Nov 11
14
More and more e-tailers are trying to make shopping more convenient for their cash-and-time-strapped customers. Aurora, the umbrella company of fashion stores Oasis, Warehouse and Coast, claim they now deliver clothes in under 90 minutes.
And they aren’t the only ones to follow this shift; many companies, including ASOS and John Lewis, offer same-day delivery. Ecommerce websites are shifting their focus onto the delivery process as a critical way to improve customer retention. Companies now face constant pressure to manage their mobile work forces to be more competitive, productive and to achieve overhead reductions. As a result, freight directors constantly need to consider more innovative route planning and optimising tools.
With effective dynamic scheduling algorithms, companies can handle these complex delivery demands while significantly reducing their overall costs. The inevitability of change throughout the course of a day dictates route re-prioritisation at a moment’s notice. Dynamic scheduling achieves levels of responsiveness that aren’t simply possible with a fixed schedule: it’s a living document that will keep running until your project has been completed.
A static schedule might initially represent a good model of the timeline and costs, but in a fast-changing environment it will quickly decay. Manually updating scheduling systems is labour-intensive, open to mistakes, and won’t make the most of resources. Priorities can change at the drop of a hat, and as they do, companies need to have clear visibility of the location, availability and statuses, in order to make immediate decisions.
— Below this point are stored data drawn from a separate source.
Crystal, Functional, Remark, Elastic modulus [GPa]
Ge44Sb26Sn30 glass, ML-r²SCAN+rVV10, a learned potential made the glass, 52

Properties predicted by machine learning for possibly hypothetical materials

## ISe3 [P-4m2]
ML-rev-vdW-DF2 results
formation enthalpy: 0.11 eV per atom

## Cr [Im-3m], dilute Y solute
ML-r²SCAN results
enthalpy of dissolution of the solute from its elemental form: 3.23 eV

Route optimisation tools will quickly work out an initial schedule based on the list of deliveries and vehicles, taking into account factors such as timeslot preferences and vehicle capacities. Then, throughout the day, it’s possible to integrate real-time information with the system, such as additional waypoints or depot stops, while your drivers are still on the road.
The system can be set up to monitor the progress of drivers, letting the business (and its customers) know exactly where they are and when they currently plan to arrive at future waypoints, taking any delays on the route into account. The route can be tweaked automatically, for example inserting a waypoint into the most efficient place in the remainder of the route; or it can be tweaked manually, removing or adding waypoints into positions of your choosing. Whether you wish to add another delivery, stock-up at the depot or simply avoid congestion, the vehicle tracking and dynamic scheduling functions will allow you to adapt the route without re-doing the entire optimisation.
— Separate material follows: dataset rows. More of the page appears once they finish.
Estimates, from a fitted model

ML-estimated forbidden gap [electron volts]:
LiCaGaF6 = 10.3
Ir0.9Bi0.504Sb0.336Se = 0.61
C4H19Cs19Cd7N4Se19 = 2.4
La0.3Y2.7In5S12 = 1.8
monoclinic Na2CdSn0.2Ge1.8S6 [Cc] = 2.7
Tl0.95Rb0.05Sc5S8 = 1.8
Mg2Zn0.95Ca0.05N2 [I4/mmm] = 2.2
SrBe2P2 = 1.6
SnSTe0.2Se0.8 = 1.3
Ho2TeS2 = 2.3
Na12Cd3Ge6As2S26 = 2.7
Cu(ClO3)2 = 3.3
CsKLaCl5 = 6.6
TbIn3GaSbS9 = 2.0
monoclinic Sr3LiSn2O6 [C2/c] = 3.0
Cu1.6Ag0.4MgSnSe4 = 1.2
rhombohedral GaSbTe3 [R-3] = 0.70
Cs2BaSnSe4 = 2.6
Ba4Br0.48Cl5.52O = 6.3
ScInS3 = 2.1
TaAlGe3Se7 = 1.3
SnP2C6Cl4O18 = 4.9
HoI0.4OCl0.6 = 5.0
SrNa2Nb2O7 = 3.4
CuIn0.91Ga0.09Se2 = 1.1
W0.87Nb0.13O3 = 3.0
Cs2AgBiBr1.81I4.19 = 2.0
K2GeO2 = 3.3
Bi4Ge0.4Ti2.6O12 = 3.5
CsPSe2 = 2.1
Cu2.05Mg0.98Sn0.99Se3.9S0.1 = 1.2
LiHoO2 = 6.1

It’s pretty clear how adoption of this kind of technology can give some companies a competitive edge. However, this technology isn’t exclusive to just ecommerce fields. In industries directed by a large amount of legislation, the recording, tracking and reporting of resolution time-frames is a significant task, with penalties for failing to comply. Dynamic scheduling can automate and record information, prioritising the workloads in order to meet constitutional targets. In fact, any organisation that deals with a high volume of reactive, unpredictable visits will inevitably find dynamic scheduling invaluable. We’re also seeing increasing uptake in the public sector, for applications such as riot control and other real-time emergency service activities.
As organisations strive to be more competitive and efficient at the same time as meeting increasing expectations, dynamic scheduling could be the pivotal tool to success in the future.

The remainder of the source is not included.